SOAPBOX by Jennifer Copestake—The new arms race: Weather as a weapon of mass destruction

A new and potentially extremely deadly arms race could be heating up the Earth.

Three days after Hurricane Katrina’s landfall in Louisiana, George W. Bush gave a prophetic speech to the American people, describing the aftermath of the storm by saying, “It’s as if the Gulf Coast were obliterated by the worst kind of weapon you can imagine.”

Weather may be the new nuclear bomb.

There is a rush by world powers, led by the U.S., to be the first to understand how to harness the weather as a weapon of war. The process, commonly referred to as weather modification, has in the past been ostensibly focused on the agricultural sector and the use of cloud-seeding techniques to promote rainfall.

But, the U.S. military is now exploring the use of weather modification as a tool in its arsenal of modern warfare.

In 1957, the presidential advisory committee on weather control warned modifying the weather “could become a more important weapon than the atom bomb.”

A research report commissioned for the U.S. air force in 1996 titled, “Weather as a Force Multiplier,” states that by the year 2025, the U.S. should have the capability to “own the weather” by taking advantage of new technologies and “focusing development of those technologies to war-fighting applications.”

Uses listed for combat include the ability to create drought and deny fresh water to enemies, create storms, fog and earthquakes and increase precipitation to cause flooding.

Standing in the way of experimenting with more deadly techniques is a 1977 United Nations’ resolution, to which the U.S. is a signatory, banning weather modification experiments affecting other countries and that are harmful to the environment.

This may not be a problem if a bill introduced to the U.S. Senate in March, by a Republican member from Texas, passes. Bill S.517 is a bill to establish a weather modification operations and research board and for other purposes, and will be voted on this month. The U.S. has a track record of acting unilaterally when it believes its interests are at stake, which it will no doubt claim is the case here, particularly after the incompetence in domestic security and government response displayed in the disastrous aftermath of hurricanes Katrina and Rita.

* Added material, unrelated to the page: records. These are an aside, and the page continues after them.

Simulation summary

Task: estimate the r2SCAN+rVV10 result for I$_6$K$_3$NaTl$_2$ [C2/m, No. 12].
Answer: formation energy -1.31 eV/atom

Q: What does r²SCAN give for B$_4$LaMn [Pbam, No. 55]?
A: The bulk modulus is 156 GPa.

Task: estimate the r²SCAN result for BaCa$_2$ [Fd-3m, No. 227].
Answer: formation energy 0.01 eV/atom

Q: What does r²SCAN give for AlSn$_3$Zr$_{12}$ [P4/mmm, No. 123]?
A: The elastic constant (C11) is 128 GPa, the elastic constant (C12) is 92.1 GPa, the elastic constant (C13) is 91.9 GPa, the elastic constant (C33) is 131 GPa, the elastic constant (C44) is 75.8 GPa and the elastic constant (C66) is 78.8 GPa.

Q: What does r²SCAN give for Au$_3$BaLa [Cmcm, No. 63]?
A: The interband ε2 (0.5 eV) is 49, the interband ε2 (0.75 eV) is 34, the interband ε2 (1 eV) is 31, the interband ε2 (1.25 eV) is 25, the interband ε2 (1.5 eV) is 19 and the interband ε2 (2 eV) is 11.

Task: estimate the r²SCAN result for Ga$_2$NiTi$_6$ [P-62m, No. 189].
Answer: resistivity times mean free path along worst axis 46.8 ×10⁻¹⁶ Ω m²

Q: What does r2SCAN+U give for AgNiO$_8$Tc$_2$ [C2/m, No. 12]?
A: The field gradient Vzz (Tc) is -5.17 ×10²¹ V/m², the field gradient's asymmetry (Tc) is 0.73, the quadrupole coupling size (Tc) is 16.1 MHz and the highest NQR line (Tc) is 2.57 MHz.

Q: What does r²SCAN give for AlGePt$_4$Sc$_2$ [Amm2, No. 38]?
A: The states at the Fermi level is 0.28 per eV per atom.

Q: What does r²SCAN give for Ba3CuIn2 [C2/c]?
A: The electrons per atom (filled shells, Ba 5p) is 6.0, the band centre from the Fermi level (filled shells, Ba 5p) is -14.35 eV, the electrons per atom (filled shells, Cu 3d) is 9.8, the band centre from the Fermi level (filled shells, Cu 3d) is -2.74 eV, the electrons per atom (filled shells, In 5s) is 1.5 and the band centre from the Fermi level (filled shells, In 5s) is -5.30 eV.

Q: What does r²SCAN give for Pb2MnSbO8 [C2/m]?
A: The mean Bader basin volume (Pb) is 13.5 Å³, the mean Bader basin volume (Mn) is 8.4 Å³, the mean Bader basin volume (Sb) is 9.3 Å³ and the mean Bader basin volume (O) is 13.2 Å³.

Task: estimate the r2SCAN+rVV10 result for Eu$_3$InO [Pm-3m, No. 221].
Answer: electrons per atom (filled shells, Eu 5d) 1.4, band centre from the Fermi level (filled shells, Eu 5d) -2.14 eV, electrons per atom (filled shells, Eu 4f) 6.8, band centre from the Fermi level (filled shells, Eu 4f) -0.36 eV, electrons per atom (filled shells, In 5s) 1.1 and band centre from the Fermi level (filled shells, In 5s) -5.10 eV

Q: What does r²SCAN give for AlAsSZn [R3m, No. 160]?
A: The quadrupole coupling size (Al) is 4.92 MHz, the highest NQR line (Al) is 1.48 MHz, the field gradient Vzz (As) is 2.21 ×10²¹ V/m², the field gradient's asymmetry (As) is 0.00, the quadrupole coupling size (As) is 16.6 MHz and the highest NQR line (As) is 8.30 MHz.

Task: estimate the r²SCAN result for 2H-AgInO$_2$.
Answer: electron mass (in the ab plane) 0.37 m_e and electron mass (along c) 0.27 m_e

Task: estimate the r²SCAN result for IrSrTi [P4/nmm, No. 129].
Answer: mean Bader charge (Sr) 1.25 e, mean Bader charge (Ti) 1.36 e and mean Bader charge (Ir) -2.61 e

Q: What does r²SCAN give for V6CrSi [Pm-3]?
A: The magnetisation is 0.020 T and the spin polarisation at Fermi level is 6 %.

Task: estimate the r²SCAN result for CuSc$_4$Zn [P4/mmm, No. 123].
Answer: resistivity times mean free path along worst axis 24.0 ×10⁻¹⁶ Ω m² and spin polarisation of current -20 %

Q: What does r2SCAN+U shifted to the HSE06 gap give for TlAc2CoO6 [P4mm]?
A: The refractive index at 589 nm (across c) is 2.33 and the refractive index at 589 nm (along c) is 2.31.

Q: What does r²SCAN give for Y2Pt3Al4Si [P-4m2]?
A: The formation energy is -1.04 eV/atom.

Q: What does r²SCAN give for HfPd6Sb [P4/mmm]?
A: The electrons per atom (filled shells, Hf 5d) is 2.7, the band centre from the Fermi level (filled shells, Hf 5d) is -3.49 eV, the electrons per atom (filled shells, Pd 4d) is 9.3, the band centre from the Fermi level (filled shells, Pd 4d) is -3.27 eV, the electrons per atom (filled shells, Sb 5s) is 1.6 and the band centre from the Fermi level (filled shells, Sb 5s) is -10.15 eV.

Q: What does r²SCAN give for C$_2$Sb$_3$Sc$_7$ [Cmmm, No. 65]?
A: The resistivity times mean free path along worst axis is 86.9 ×10⁻¹⁶ Ω m².

Task: estimate the r2SCAN+rVV10 result for AgCrO$_4$ [P2$_1$/c, No. 14].
Answer: largest spin moment within a sphere 0.35 μB

Task: estimate the r²SCAN result for Cu$_2$IrZn$_6$ [P-3m1, No. 164].
Answer: interband ε2 (0.5 eV) 32, interband ε2 (0.75 eV) 38, interband ε2 (1 eV) 24, interband ε2 (1.25 eV) 23, interband ε2 (1.5 eV) 29 and interband ε2 (2 eV) 21

Q: What does r²SCAN give for Cs$_2$F$_{12}$Hg$_3$Y [R-3m, No. 166]?
A: The permittivity at 633 nm (ε1) is 2.1 and the permittivity at 633 nm (ε2) is 0.12.

Q: What does r²SCAN give for BaInIr [C2/m, No. 12]?
A: The reflectance (450 nm) is 42 %, the reflectance (550 nm) is 41 %, the reflectance (633 nm) is 45 % and the reflectance (650 nm) is 46 %.

Q: What does r2SCAN+rVV10 give for Cl$_6$K$_2$S [Fm-3m, No. 225]?
A: The formation energy is -1.25 eV/atom.

Task: estimate the r²SCAN result for Mn4NiAuN2 [P-6m2].
Answer: magnetic moment 0.00 μB/atom

Q: What does r²SCAN give for IrNbTa$_{14}$ [Cmmm, No. 65]?
A: The permittivity at 633 nm (ε1) is -3.3 and the permittivity at 633 nm (ε2) is 17.

Task: estimate the r2SCAN+U result for La3UO7 [Cmcm].
Answer: volume 16.3 Å³/atom

Q: What does r2SCAN+rVV10 give for Ba6P3Br2Cl [P-3m1]?
A: The mean Bader basin volume (Ba) is 29.9 Å³, the mean Bader basin volume (P) is 43.4 Å³, the mean Bader basin volume (Br) is 43.9 Å³ and the mean Bader basin volume (Cl) is 36.7 Å³.

Task: estimate the r2SCAN+rVV10 result for AsBiSr [P2$_1$/m, No. 11].
Answer: nearest neighbours (As–As) 2.57 Å, nearest neighbours (Bi–Bi) 3.06 Å and nearest neighbours (Sr–As) 3.31 Å

Task: estimate the r²SCAN result for PtRh$_3$Sn$_4$Sr$_2$ [P-4m2, No. 115].
Answer: formation energy -0.70 eV/atom

Q: What does HSE06 give for Pb6Sb2O13 [Imm2]?
A: The calculated band gap is 2.24 eV.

There is no way of forecasting what will happen when experimenting with weather patterns. Meteorology is an extremely unpredictable science. Some say introducing foreign elements into the atmosphere to conduct warfare will produce unintended circumstances, not least of which is further pollution and heating of the planet.

The world needs to take renegade countries like the U.S. to task at the upcoming UN Conference on Climate Change in Montreal. The ecological imprint the militaries of the world are making is often ignored, but is clearly going to get a lot worse.